The Catholic Church, worldwide is in a state of flux at the moment. For those of us in the reform movement, who believe that the Church urgently needs to change, the pontificates of both John Paul and Benedict were a dark winter. Now, with Francis, there are signs of a spring growth again. But the new shoots are fragile, and like a lettuce plant newly introduced to the garden, a sharp late April or early May frost could kill them off.
The reforms we are looking for are mostly to do with structure and governance. We believe that the excessive centralisation of power and decision making has been very damaging to the Church, so we are calling for decentralisation, – a lessening of the power and control of the Vatican, and giving greater authority to the regions. We hope that the problems of ministry – the fact that only male celibates can be priests, and that for any position of real influence a person needs to be ordained, – will be honestly and openly discussed and resolved. The four day conference of the network of reform movements, which we had in the Radisson Blu Hotel in Limerick last week, convinced me even more that the marginalisation of women in the Church is a massive sore that has to be healed before any real progress can me made. And from a personal point of view I wish to see systems put in place that provide justice for all within the Church, without which any preaching by Church people about justice in the world sound hollow, even hypocritical.
The remainder of this year will tell us a lot about the possibility of real change happening. I think that it is safe to say that Pope Francis wants the type of changes I outlined above, but the opposition to him from some Bishops (and some lay groups) is strong, both inside the Vatican and around the world. The final stage of the Synod on the Family will takes place next October, will tell a great deal. We know that the first part gave promise of new approaches and attitudes, and then pulled back. If the final document at the end of the Synod does not signal a real change in attitude and practice towards, for instance, people in second relationships and gay people, but reinforces instead the negative message of exclusion and condemnation, we will be back in the winter of discontent, and I will greatly fear for the future of the Church. Francis is attempting to change the focus from rigid implementation of doctrine to a more person-centred approach that listens to the reality of peoples lives, and tries to support and encourage them to follow the Gospel as best they can.
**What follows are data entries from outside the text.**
Computed values

diffusion Monte Carlo on cohesion (with LDA's fixed nodes, against r²SCAN) gives orthorhombic SrSi6N8 (Imm2) a correction by diffusion Monte Carlo to the cohesive energy of 0.04 eV per atom.
diffusion Monte Carlo on cohesion (with LDA's fixed nodes, against r²SCAN) predicts that layered antiperovskite Li7O2Br3 (I4/mmm) has a correction by diffusion Monte Carlo to the cohesive energy of 0.08 eV per atom.
diffusion Monte Carlo on cohesion (with LDA's fixed nodes, against r²SCAN) gives orthorhombic MgB12C2 (Imma) a correction by diffusion Monte Carlo to the cohesive energy of -0.15 eV per atom.
diffusion Monte Carlo on cohesion (with LDA's fixed nodes, against r²SCAN) predicts that cubic Li9NS3 (Pm-3m) has a correction by diffusion Monte Carlo to the cohesive energy of 0.00 eV per atom.
diffusion Monte Carlo on cohesion (with LDA's fixed nodes, against r²SCAN+rVV10) predicts that tetragonal Al2SbP (I-42d) has a correction by diffusion Monte Carlo to the cohesive energy of -0.16 eV per atom.
diffusion Monte Carlo on cohesion (with LDA's fixed nodes, against r²SCAN+rVV10) gives rhombohedral Ba2PBr (R-3m) a correction by diffusion Monte Carlo to the cohesive energy of -0.23 eV per atom.
diffusion Monte Carlo on cohesion (with LDA's fixed nodes, against r²SCAN) predicts that orthorhombic Sr2OI2 (Ibam) has a correction by diffusion Monte Carlo to the cohesive energy of -0.01 eV per atom.
diffusion Monte Carlo on cohesion (with LDA's fixed nodes, against r²SCAN) gives wurtzite-derived Mg2PN3 a correction by diffusion Monte Carlo to the cohesive energy of -0.06 eV per atom.
diffusion Monte Carlo on cohesion (with LDA's fixed nodes, against r²SCAN+rVV10) predicts that monoclinic As2O3 (P2_1) has a correction by diffusion Monte Carlo to the cohesive energy of -0.09 eV per atom.
diffusion Monte Carlo on cohesion (with LDA's fixed nodes, against r²SCAN+rVV10) gives trigonal AlSiSe3 (P-31m) a correction by diffusion Monte Carlo to the cohesive energy of -0.12 eV per atom.
diffusion Monte Carlo on cohesion (with LDA's fixed nodes, against r²SCAN) gives hexagonal BN (P6_3/mmc) a correction by diffusion Monte Carlo to the cohesive energy of -0.05 eV per atom.
diffusion Monte Carlo on cohesion (with LDA's fixed nodes, against r²SCAN+rVV10) predicts that hexagonal Rb2NaP (P6_3/mmc) has a correction by diffusion Monte Carlo to the cohesive energy of -0.10 eV per atom.
diffusion Monte Carlo on cohesion (with LDA's fixed nodes, against r²SCAN) gives rhombohedral SrAl2As2O7 (R-3) a correction by diffusion Monte Carlo to the cohesive energy of 0.03 eV per atom.
diffusion Monte Carlo on cohesion (with LDA's fixed nodes, against r²SCAN) predicts that orthorhombic SiSe (Pnma) has a correction by diffusion Monte Carlo to the cohesive energy of -0.01 eV per atom.
diffusion Monte Carlo on cohesion (with LDA's fixed nodes, against r²SCAN) predicts that monoclinic NaSi2O4(OH) (C2/m) has a correction by diffusion Monte Carlo to the cohesive energy of -0.02 eV per atom.
diffusion Monte Carlo on cohesion (with LDA's fixed nodes, against r²SCAN+rVV10) predicts that As2Te2S (R-3m) has a correction by diffusion Monte Carlo to the cohesive energy of -0.22 eV per atom.
diffusion Monte Carlo on cohesion (with LDA's fixed nodes, against r²SCAN+rVV10) predicts that monoclinic Ba3S4I2 (C2/c) has a correction by diffusion Monte Carlo to the cohesive energy of -0.18 eV per atom.
diffusion Monte Carlo on cohesion (with LDA's fixed nodes, against r²SCAN+rVV10) gives rhombohedral ScSbTe3 (R3m) a correction by diffusion Monte Carlo to the cohesive energy of -0.14 eV per atom.
diffusion Monte Carlo on cohesion (with LDA's fixed nodes, against r²SCAN) predicts that rhombohedral Ba2SrTeO6 (R-3) has a correction by diffusion Monte Carlo to the cohesive energy of -0.17 eV per atom.
diffusion Monte Carlo on cohesion (with LDA's fixed nodes, against r²SCAN) gives orthorhombic CaSO4 (Pnma) a correction by diffusion Monte Carlo to the cohesive energy of -0.11 eV per atom.
diffusion Monte Carlo on cohesion (with LDA's fixed nodes, against r²SCAN) predicts that monoclinic C6H5N3 (P2_1/m) has a correction by diffusion Monte Carlo to the cohesive energy of 0.02 eV per atom.
diffusion Monte Carlo on cohesion (with LDA's fixed nodes, against r²SCAN+rVV10) gives monoclinic Y2NICl2 (C2/m) a correction by diffusion Monte Carlo to the cohesive energy of -0.03 eV per atom.
diffusion Monte Carlo on cohesion (with LDA's fixed nodes, against r²SCAN+rVV10) predicts that orthorhombic (SeOF3)(PF6) (Pnma) has a correction by diffusion Monte Carlo to the cohesive energy of -0.20 eV per atom.
diffusion Monte Carlo on cohesion (with LDA's fixed nodes, against r²SCAN) predicts that Ba(BrO3)2 (Fdd2) has a correction by diffusion Monte Carlo to the cohesive energy of -0.17 eV per atom.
Y2Mo3Sn4 intermetallic (space group Immm) was studied in r2SCAN (remark: the magnetic order is undecided), where its largest atomic moment equals 0.47 μB, its magnetisation equals 0.05 T, its size of the spin polarisation at Fermi level equals 16 % and its lead of parallel spins over the best other order equals 0.0 meV per magnetic atom.

Within r2SCAN, Ti3MoRe intermetallic (space group R3m) is found to have a largest atomic moment of 0.23 μB, a magnetisation of 0.07 T, a size of the spin polarisation at Fermi level of 5 % and a lead of parallel spins over the best other order of 2 meV per magnetic atom.

Within r2SCAN, Cu3Ni(OH)6Cl2 (space group R-3m) (remark: the magnetic order is undecided) is found to have a largest atomic moment of 1.68 μB, a magnetisation of 0.31 T and a lead of parallel spins over the best other order of 0.0 meV per magnetic atom.

Within r2SCAN+U, CuNiO2 (copper nickel oxide) (space group C2/m) is found to have a largest atomic moment of 1.64 μB and a magnetisation of 0.00 T.

Cu3Mo2O9 (copper molybdenum oxide) (space group P-1) was studied in r2SCAN (remark: the magnetic order is undecided), where its largest atomic moment equals 0.65 μB, its magnetisation equals 0.06 T and its lead of parallel spins over the best other order equals -17 meV per magnetic atom. Experimentally, Cu3Mo2O9 (monoclinic P2_1/m, P21/m) has an ordered moment of 0.69 μB (for Cu, 1.6 K, neutron powder diffraction).

Pa2Sb3Te (space group P4mm) was studied in r2SCAN+rVV10 (remark: the magnetic order is undecided), where its largest atomic moment equals 0.97 μB, its magnetisation equals 0.13 T, its size of the spin polarisation at Fermi level equals 38 % and its lead of parallel spins over the best other order equals 1 meV per magnetic atom.

Within PBE, Ba2Ir2I (barium iridium iodide) (space group R-3m) is found to have a largest atomic moment of 0.18 μB, a magnetisation of 0.03 T, a size of the spin polarisation at Fermi level of 1 % and a lead of parallel spins over the best other order of 0.0 meV per magnetic atom.

LiCuSbO4 (space group P2/m) was studied in r2SCAN (remark: the magnetic order is undecided), where its largest atomic moment equals 0.67 μB, its magnetisation equals 0.14 T and its lead of parallel spins over the best other order equals 0.0 meV per magnetic atom.

TiTaZn intermetallic (space group I4mm) was studied in r2SCAN (remark: the magnetic order is undecided), where its largest atomic moment equals 0.19 μB, its magnetisation equals 0.00 T, its size of the spin polarisation at Fermi level equals 0.0 % and its lead of parallel spins over the best other order equals -1 meV per magnetic atom.

Ca3P (calcium phosphide) (space group Pnma) was studied in r2SCAN, where its largest atomic moment equals 0.09 μB, its magnetisation equals 0.09 T, its size of the spin polarisation at Fermi level equals 92 % and its lead of parallel spins over the best other order equals 33 meV per magnetic atom.

Within r2SCAN, Ni4SiP7 (space group P1) (remark: the magnetic order is undecided) is found to have a largest atomic moment of 0.24 μB, a magnetisation of 0.05 T, a size of the spin polarisation at Fermi level of 71 % and a lead of parallel spins over the best other order of 0.4 meV per magnetic atom.

thiospinel CuTi2S4 was studied in r2SCAN, where its largest atomic moment equals 0.28 μB, its magnetisation equals 0.06 T, its size of the spin polarisation at Fermi level equals 52 % and its lead of parallel spins over the best other order equals 7 meV per magnetic atom.

Within r2SCAN+rVV10, NaNiTe (sodium nickel telluride) (space group P4/nmm) is found to have a largest atomic moment of 0.71 μB, a magnetisation of 0.00 T, a size of the spin polarisation at Fermi level of 0.0 % and a lead of parallel spins over the best other order of -4.9 meV per magnetic atom.

Within r2SCAN, ScZrAl (space group P63/mmc) is found to have a largest atomic moment of 0.57 μB, a magnetisation of 0.00 T, a size of the spin polarisation at Fermi level of 0.0 % and a lead of parallel spins over the best other order of -31 meV per magnetic atom.

Within r2SCAN, Ti2Os intermetallic (space group P-3m1) is found to have a largest atomic moment of 1.16 μB, a magnetisation of 0.32 T, a size of the spin polarisation at Fermi level of 3 % and a lead of parallel spins over the best other order of 68.2 meV per magnetic atom.

ThPaW2B4 (thorium protactinium tungsten boride) (space group Pmn2_1) was studied in r2SCAN (remark: the magnetic order is undecided), where its largest atomic moment equals 0.08 μB, its magnetisation equals 0.02 T, its size of the spin polarisation at Fermi level equals 4 % and its lead of parallel spins over the best other order equals 1 meV per magnetic atom.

The Church in Ireland is to a fair degree still experiencing the winter. With declining church attendance, priests ageing and dying, and not being replaced, the future looks bleak enough. Our leadership, with one or two possible exceptions, don’t appear to have really heard the message of Francis, and are not in any effective way echoing it to their people. It is not as if they are actively excluding people who are in second relationships, or our gay sisters and brothers who want to take an active part in the local church, but it would be very refreshing if we had a local diocesan pastoral letter which states that such people are welcome at the Eucharist. When Francis named himself as the Bishop of Rome there was an implication that other Bishops had authority within their own dioceses and need not look to Rome for direction on everything. In our Catholic Faith Rome should be a focus of unity, not the centre of all government. A further problem with our Irish Bishops is their failure to create clear blue water between themselves and the more extreme conservative groups. This has been very damaging in our social debates and the current debate on Marriage Equality is yet another sad example. The message once again, as it has been for generations when anything to do with sex is up for debate, is a firm ‘NO’. To people of a gay orientation, to their parents, grandparents and families, this stance of the Church is often heard as a further layer of condemnation following on from “disordered state’ and ‘intrinsic evil’. The real danger here is that if the referendum is defeated the usual suspects will line up to blame the Church and a further wedge will be driven between it and the young people of Ireland.
In the meantime, now that I am forbidden to minister as a priest, I have found a voice in the reform movement, and I still believe that the Catholic faith has a rich vein of wisdom for people who are open and willing to listen.